TASK INSTRUCTIONS: In the forum post about listing ZIP files from a web page, what character limit for variables in CMD does the writer mention?

EXCERPT:

◇ ◇ ◇ ◇

0

I'm trying to read a list of all ZIP files on a web page and store them in a text file to download later. I can't use any 3rd party tools since this also needs to run on an ARM system as well as Windows 7, so built in commands only. I'm using batch script since it's basically universal in Windows.

I've started by getting the HTML of the website, which I got help with here: How can I find the source code for a website using only cmd?

That gives me the RAW HTML, which I then filter with FINDSTR

FINDSTR /I /C:.ZIP %~DP0FULLHTML.TXT>%~DP0ZIPLINES.TXT

The next step was to parse that file for the actual filenames, but I'm having difficulty because the web page uses a table to list the files, and that results in several lines that are over 19k characters in length. When I try to parse it with a FOR loop, it simply ignores these lines. I cannot figure out how to get this line shorter or split into shorter lines by some delimiter, I've even tried making the below PS1 file, but I know basically nothing about PowerShell scripting and can't seem to get it to work.

[CmdletBinding()]
Param(
[Parameter(Mandatory=$True,Position=1)]
[string]$file,

[Parameter(Mandatory=$True,Position=2)]
[string]$newfile
)

$contents = Get-Content $file

foreach ($line in $contents)
{
    $splititems = $line.split("/")

    foreach ($line in $splititems)
    {
        $line | Out-File $newfile
    }   
}

I then try running from in the batch file:

Powershell -ExecutionPolicy Bypass -File "%~DP0SPLIT.PS1" "%~DP0ZIPLINES.TXT" "%~DP0SPLITLINES.TXT"

This gives me an error saying I'm missing a } at the end.

I know that after searching on this site a bit that CMD has a variable limit of 8196 characters, which those lines exceed, hence the failure... And I'm sure I'm just completely messing up the PS code.

After I can get these big lines split into smaller ones, I have some messy code already that works to get the file names into a single TXT file. Don't know if there's one easy step in PS to just grab all the .ZIP filenames and shove them in a file.

◇ ◇ ◇ ◇

THE DATA:
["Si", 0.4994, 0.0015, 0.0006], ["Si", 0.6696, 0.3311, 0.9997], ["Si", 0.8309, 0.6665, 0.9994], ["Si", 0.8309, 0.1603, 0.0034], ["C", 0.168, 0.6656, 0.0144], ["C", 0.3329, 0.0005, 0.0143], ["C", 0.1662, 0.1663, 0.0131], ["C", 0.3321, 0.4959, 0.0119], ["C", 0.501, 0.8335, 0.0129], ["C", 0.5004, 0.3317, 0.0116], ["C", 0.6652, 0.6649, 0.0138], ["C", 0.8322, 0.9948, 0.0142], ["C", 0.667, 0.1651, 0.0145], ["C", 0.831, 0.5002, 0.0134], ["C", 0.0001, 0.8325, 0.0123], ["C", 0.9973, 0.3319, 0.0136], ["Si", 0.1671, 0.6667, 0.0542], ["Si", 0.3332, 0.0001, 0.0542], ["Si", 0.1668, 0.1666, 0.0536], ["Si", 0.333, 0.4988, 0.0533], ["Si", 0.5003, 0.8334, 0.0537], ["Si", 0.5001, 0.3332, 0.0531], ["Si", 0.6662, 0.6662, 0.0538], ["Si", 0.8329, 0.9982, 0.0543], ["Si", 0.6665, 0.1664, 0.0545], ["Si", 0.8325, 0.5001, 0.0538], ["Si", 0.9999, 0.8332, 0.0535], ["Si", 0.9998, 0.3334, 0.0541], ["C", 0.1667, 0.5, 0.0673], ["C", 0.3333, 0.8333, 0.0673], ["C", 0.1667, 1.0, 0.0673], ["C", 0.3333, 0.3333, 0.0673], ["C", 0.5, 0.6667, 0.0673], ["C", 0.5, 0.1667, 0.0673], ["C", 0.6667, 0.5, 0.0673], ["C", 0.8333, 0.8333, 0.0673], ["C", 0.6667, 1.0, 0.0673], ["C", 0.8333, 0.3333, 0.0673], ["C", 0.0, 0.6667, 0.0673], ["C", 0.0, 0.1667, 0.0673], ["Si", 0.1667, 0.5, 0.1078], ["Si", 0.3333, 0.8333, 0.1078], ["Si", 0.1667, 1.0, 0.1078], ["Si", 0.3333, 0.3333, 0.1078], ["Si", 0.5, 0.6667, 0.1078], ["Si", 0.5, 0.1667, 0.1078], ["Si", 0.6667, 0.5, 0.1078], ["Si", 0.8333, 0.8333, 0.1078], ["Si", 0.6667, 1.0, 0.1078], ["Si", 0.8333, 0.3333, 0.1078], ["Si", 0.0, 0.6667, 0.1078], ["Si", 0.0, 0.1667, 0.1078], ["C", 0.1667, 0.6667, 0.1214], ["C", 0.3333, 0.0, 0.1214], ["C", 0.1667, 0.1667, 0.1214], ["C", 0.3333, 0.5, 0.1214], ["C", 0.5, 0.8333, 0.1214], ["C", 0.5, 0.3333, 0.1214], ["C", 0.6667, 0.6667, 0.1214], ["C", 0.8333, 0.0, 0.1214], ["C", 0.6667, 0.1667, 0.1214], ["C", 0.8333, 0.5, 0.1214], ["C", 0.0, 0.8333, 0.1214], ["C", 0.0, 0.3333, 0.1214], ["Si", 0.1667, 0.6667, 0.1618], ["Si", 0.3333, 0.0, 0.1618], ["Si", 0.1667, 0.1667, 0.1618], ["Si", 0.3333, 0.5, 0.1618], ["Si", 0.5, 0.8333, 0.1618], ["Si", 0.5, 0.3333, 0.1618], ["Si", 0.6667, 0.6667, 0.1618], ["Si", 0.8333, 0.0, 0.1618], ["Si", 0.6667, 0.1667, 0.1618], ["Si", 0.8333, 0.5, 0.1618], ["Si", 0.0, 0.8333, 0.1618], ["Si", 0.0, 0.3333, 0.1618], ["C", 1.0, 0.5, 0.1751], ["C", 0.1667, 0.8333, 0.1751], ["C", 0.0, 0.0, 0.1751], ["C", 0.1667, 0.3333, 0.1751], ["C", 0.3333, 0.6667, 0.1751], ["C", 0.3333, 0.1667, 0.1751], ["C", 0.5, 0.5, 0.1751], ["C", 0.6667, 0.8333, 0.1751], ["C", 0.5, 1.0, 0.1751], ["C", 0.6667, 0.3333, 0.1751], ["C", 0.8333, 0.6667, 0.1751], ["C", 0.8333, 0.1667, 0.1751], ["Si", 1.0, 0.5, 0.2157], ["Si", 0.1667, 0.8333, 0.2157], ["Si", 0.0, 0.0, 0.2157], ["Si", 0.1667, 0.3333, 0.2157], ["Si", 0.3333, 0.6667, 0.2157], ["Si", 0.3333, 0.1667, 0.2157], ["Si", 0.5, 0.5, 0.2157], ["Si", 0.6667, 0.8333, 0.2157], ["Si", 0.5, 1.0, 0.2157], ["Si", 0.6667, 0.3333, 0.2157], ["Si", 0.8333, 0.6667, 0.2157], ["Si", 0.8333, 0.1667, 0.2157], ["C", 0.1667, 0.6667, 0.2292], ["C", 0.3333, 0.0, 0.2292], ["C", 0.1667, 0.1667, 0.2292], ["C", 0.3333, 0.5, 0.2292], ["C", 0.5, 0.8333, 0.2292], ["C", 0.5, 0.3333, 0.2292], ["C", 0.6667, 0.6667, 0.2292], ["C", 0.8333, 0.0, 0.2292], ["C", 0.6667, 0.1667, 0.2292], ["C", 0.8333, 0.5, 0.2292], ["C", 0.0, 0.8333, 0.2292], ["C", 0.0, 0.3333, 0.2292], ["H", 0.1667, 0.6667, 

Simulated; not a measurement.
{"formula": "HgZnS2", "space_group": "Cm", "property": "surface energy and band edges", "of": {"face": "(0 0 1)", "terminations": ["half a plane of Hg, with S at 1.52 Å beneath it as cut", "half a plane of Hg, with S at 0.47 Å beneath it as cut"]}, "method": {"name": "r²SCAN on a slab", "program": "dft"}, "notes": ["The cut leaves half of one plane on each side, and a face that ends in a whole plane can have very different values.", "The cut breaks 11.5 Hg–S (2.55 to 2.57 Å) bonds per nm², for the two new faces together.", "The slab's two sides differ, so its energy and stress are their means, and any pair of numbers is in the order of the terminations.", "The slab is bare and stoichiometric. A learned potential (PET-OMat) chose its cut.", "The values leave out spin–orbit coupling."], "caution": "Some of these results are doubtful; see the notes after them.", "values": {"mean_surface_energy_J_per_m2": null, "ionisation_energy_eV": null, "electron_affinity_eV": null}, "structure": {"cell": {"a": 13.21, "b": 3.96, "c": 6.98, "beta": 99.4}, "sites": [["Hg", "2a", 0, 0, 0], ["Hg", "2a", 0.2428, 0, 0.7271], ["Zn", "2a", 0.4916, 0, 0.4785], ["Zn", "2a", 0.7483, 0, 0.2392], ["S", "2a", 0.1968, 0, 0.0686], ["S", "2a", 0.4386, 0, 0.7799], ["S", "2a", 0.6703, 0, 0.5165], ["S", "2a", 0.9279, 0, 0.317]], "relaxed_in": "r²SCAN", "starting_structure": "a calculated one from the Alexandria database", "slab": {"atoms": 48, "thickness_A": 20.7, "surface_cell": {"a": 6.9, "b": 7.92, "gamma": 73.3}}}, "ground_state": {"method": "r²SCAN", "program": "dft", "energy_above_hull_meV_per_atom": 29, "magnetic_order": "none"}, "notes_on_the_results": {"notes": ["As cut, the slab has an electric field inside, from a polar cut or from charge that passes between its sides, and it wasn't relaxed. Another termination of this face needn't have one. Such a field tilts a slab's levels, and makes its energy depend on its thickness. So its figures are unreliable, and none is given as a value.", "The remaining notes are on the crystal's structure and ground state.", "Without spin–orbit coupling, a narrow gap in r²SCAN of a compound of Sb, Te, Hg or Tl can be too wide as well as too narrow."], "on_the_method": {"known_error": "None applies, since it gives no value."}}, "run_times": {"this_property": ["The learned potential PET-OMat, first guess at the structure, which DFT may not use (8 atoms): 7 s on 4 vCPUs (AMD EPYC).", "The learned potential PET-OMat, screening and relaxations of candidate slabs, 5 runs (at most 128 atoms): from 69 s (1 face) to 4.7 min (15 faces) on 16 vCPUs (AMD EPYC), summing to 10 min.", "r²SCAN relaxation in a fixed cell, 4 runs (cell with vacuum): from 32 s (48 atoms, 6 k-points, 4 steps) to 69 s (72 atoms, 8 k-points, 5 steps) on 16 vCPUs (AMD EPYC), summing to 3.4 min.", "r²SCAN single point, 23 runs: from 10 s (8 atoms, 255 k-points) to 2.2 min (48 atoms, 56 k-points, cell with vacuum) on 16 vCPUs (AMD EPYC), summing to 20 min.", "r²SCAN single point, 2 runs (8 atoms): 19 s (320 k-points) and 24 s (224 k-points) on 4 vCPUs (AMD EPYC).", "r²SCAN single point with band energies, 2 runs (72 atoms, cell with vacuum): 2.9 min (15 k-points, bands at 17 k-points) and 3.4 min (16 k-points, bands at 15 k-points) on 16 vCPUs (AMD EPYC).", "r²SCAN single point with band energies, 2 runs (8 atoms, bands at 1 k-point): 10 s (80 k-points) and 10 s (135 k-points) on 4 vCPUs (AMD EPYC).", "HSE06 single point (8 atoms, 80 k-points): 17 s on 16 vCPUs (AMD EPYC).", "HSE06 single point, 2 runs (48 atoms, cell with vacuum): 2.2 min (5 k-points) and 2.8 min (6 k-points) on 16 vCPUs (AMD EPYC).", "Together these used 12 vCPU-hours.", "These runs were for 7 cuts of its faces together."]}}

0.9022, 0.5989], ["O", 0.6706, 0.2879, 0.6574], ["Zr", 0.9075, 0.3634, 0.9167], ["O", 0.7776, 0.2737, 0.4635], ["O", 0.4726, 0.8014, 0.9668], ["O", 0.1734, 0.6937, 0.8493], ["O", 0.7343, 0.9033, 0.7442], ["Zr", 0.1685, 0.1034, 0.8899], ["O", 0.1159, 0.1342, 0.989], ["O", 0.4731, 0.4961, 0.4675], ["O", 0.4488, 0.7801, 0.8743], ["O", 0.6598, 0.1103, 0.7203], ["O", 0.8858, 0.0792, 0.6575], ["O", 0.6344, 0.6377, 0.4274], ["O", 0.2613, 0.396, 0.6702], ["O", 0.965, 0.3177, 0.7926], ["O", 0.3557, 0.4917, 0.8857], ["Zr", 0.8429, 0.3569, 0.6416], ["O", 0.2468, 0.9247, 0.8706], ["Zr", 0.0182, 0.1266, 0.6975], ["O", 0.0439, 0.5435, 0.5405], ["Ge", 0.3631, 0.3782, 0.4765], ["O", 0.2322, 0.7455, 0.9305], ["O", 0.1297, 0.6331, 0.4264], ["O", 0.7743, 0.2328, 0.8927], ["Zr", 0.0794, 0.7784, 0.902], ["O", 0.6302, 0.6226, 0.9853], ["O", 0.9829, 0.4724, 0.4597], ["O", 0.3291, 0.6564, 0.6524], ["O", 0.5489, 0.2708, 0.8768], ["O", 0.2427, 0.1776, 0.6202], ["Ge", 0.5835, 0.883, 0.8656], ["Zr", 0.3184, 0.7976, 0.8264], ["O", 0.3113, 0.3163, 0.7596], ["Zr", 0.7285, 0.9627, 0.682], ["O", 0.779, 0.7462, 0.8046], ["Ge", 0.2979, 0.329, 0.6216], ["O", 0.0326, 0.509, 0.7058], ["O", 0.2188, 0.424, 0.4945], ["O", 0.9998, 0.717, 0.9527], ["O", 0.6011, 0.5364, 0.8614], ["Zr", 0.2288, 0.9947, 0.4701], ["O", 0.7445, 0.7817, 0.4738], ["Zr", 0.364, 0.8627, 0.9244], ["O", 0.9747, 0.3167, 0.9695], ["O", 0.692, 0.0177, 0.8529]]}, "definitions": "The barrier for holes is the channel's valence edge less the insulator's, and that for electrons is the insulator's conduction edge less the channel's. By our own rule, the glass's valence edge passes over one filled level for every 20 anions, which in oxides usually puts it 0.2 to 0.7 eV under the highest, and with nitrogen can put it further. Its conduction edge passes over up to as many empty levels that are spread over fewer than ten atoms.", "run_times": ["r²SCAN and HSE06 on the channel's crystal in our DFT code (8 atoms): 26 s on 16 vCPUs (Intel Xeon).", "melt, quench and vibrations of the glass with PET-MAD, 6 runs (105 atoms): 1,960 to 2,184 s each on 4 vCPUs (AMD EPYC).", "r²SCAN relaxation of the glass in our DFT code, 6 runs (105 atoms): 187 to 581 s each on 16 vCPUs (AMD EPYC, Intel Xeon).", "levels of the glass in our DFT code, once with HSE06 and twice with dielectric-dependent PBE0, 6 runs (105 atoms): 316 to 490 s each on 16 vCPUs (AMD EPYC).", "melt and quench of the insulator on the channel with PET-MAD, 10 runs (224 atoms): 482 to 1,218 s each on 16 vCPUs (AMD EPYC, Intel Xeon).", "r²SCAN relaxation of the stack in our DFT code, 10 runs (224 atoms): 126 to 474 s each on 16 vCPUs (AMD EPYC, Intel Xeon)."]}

◇ ◇ ◇ ◇

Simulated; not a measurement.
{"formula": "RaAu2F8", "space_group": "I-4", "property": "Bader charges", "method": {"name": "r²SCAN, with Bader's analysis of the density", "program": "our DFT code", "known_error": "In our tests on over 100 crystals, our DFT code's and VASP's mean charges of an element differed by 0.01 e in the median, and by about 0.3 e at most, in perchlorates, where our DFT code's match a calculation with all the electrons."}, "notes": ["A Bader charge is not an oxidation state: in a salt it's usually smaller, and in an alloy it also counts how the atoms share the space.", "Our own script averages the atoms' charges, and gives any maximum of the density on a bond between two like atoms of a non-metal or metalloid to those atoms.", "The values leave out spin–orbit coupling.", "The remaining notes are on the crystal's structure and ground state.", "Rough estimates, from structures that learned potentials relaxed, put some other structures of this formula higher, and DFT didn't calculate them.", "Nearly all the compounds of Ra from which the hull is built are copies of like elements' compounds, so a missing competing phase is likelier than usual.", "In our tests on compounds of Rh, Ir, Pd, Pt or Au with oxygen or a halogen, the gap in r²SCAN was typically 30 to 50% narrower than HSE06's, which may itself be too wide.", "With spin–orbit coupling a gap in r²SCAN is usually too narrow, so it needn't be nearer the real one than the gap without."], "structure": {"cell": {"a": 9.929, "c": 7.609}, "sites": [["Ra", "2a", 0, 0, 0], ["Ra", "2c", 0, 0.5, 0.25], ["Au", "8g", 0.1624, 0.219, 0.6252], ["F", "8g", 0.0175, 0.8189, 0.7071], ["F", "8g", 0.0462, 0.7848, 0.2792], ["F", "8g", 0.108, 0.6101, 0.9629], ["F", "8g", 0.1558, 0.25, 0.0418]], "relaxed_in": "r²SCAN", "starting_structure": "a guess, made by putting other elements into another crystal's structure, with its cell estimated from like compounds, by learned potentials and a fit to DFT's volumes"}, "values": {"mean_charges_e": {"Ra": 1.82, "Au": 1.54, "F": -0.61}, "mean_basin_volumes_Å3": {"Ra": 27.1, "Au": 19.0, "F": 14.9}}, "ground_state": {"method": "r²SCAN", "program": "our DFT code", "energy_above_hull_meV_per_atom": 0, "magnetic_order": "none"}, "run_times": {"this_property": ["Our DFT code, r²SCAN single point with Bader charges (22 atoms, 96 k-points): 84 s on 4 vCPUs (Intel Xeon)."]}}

◇ ◇ ◇ ◇

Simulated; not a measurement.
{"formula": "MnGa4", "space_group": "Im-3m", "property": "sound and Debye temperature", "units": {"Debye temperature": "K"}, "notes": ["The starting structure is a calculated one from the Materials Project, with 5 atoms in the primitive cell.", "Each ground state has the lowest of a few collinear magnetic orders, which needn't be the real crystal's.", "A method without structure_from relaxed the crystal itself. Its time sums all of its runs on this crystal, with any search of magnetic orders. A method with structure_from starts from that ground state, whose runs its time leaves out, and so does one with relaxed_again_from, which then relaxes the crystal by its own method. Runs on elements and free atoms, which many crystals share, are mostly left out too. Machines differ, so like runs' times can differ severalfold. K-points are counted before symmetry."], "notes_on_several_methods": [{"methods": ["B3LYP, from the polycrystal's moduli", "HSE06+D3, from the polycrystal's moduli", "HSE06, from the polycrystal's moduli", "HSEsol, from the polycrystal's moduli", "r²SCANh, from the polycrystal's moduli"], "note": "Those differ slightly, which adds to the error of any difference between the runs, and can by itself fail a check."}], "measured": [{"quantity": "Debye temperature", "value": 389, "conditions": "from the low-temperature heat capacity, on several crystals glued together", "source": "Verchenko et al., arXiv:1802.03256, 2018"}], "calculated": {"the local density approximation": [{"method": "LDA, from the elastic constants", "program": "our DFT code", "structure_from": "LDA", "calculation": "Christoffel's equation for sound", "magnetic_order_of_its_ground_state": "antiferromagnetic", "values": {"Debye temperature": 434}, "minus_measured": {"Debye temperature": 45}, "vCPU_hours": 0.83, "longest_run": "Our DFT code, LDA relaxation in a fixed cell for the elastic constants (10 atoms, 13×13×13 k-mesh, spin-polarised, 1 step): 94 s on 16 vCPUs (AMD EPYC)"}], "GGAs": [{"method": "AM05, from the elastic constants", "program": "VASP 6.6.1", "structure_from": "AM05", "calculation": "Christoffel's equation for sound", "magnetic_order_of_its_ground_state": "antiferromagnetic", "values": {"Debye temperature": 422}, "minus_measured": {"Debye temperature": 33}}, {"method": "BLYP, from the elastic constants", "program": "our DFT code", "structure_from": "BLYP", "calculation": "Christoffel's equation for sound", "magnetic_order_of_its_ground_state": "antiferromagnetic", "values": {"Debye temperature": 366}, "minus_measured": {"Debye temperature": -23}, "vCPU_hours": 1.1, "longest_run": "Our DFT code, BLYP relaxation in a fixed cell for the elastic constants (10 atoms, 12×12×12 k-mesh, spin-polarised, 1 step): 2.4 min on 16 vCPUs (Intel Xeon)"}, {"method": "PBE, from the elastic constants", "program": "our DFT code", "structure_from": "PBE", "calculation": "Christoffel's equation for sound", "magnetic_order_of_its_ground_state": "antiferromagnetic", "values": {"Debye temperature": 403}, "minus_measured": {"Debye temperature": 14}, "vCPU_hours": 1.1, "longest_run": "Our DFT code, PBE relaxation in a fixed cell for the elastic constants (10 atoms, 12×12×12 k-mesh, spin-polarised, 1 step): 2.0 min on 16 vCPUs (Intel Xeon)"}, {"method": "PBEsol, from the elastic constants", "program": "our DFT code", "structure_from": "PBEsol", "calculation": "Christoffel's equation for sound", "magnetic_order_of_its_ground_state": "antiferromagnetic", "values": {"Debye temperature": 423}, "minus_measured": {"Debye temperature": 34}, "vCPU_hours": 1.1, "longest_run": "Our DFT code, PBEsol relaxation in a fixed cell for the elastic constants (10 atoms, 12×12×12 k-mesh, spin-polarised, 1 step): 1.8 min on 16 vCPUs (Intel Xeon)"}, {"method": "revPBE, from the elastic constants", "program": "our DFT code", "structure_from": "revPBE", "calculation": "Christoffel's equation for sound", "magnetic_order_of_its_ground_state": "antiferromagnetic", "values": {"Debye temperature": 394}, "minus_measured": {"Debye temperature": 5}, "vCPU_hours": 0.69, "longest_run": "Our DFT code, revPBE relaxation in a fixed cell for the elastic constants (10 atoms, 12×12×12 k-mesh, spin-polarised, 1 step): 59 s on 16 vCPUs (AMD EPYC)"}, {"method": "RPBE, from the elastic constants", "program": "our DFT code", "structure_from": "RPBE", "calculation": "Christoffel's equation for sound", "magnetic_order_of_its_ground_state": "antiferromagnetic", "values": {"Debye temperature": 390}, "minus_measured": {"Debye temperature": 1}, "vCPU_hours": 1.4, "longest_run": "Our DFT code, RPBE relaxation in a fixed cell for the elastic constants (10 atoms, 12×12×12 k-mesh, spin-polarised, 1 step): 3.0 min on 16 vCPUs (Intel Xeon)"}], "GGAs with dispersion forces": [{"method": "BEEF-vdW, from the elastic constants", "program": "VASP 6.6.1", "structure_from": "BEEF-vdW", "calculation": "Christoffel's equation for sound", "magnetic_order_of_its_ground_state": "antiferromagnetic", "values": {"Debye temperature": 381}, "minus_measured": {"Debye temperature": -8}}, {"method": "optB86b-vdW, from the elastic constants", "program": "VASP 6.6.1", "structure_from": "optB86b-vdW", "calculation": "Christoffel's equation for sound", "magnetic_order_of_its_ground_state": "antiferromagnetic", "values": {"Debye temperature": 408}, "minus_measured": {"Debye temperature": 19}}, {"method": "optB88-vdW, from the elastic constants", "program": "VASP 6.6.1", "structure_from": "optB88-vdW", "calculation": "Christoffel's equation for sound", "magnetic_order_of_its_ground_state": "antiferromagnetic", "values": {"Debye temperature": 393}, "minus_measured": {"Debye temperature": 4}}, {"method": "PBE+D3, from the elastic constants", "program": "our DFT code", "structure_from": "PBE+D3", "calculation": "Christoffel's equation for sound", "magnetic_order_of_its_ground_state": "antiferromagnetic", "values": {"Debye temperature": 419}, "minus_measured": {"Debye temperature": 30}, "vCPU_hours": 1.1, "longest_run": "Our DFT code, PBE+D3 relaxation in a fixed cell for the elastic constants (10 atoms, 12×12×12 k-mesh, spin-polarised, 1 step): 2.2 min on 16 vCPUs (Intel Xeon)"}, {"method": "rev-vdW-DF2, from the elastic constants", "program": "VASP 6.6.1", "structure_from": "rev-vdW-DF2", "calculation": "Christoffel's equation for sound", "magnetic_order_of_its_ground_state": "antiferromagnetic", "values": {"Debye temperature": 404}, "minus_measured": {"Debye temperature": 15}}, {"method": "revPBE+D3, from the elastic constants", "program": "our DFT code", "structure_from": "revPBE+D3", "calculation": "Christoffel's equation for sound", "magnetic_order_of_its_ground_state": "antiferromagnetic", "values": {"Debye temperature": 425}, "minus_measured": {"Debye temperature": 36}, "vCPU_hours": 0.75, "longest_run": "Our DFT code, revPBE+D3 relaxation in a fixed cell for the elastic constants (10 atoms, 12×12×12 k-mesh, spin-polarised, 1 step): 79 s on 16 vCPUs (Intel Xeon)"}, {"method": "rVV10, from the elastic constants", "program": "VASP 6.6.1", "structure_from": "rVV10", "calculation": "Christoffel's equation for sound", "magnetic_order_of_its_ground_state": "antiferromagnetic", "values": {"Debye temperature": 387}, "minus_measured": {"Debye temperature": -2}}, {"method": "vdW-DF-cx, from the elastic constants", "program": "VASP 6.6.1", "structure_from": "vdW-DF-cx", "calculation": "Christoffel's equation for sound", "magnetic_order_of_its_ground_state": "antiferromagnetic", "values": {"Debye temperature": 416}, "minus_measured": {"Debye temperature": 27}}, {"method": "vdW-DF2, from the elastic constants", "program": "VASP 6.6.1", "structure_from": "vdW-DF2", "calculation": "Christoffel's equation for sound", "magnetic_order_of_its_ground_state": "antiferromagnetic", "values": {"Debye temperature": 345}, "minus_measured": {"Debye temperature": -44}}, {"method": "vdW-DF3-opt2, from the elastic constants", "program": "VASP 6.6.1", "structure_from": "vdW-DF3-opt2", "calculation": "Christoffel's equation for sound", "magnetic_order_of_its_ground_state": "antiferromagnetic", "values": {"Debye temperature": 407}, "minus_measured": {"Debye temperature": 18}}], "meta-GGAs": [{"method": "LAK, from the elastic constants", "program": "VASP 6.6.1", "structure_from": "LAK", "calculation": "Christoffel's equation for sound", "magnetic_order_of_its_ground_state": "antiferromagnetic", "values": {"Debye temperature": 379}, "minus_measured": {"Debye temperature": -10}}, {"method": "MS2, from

◇ ◇ ◇ ◇

EXERCISE OUTPUT: 8196 characters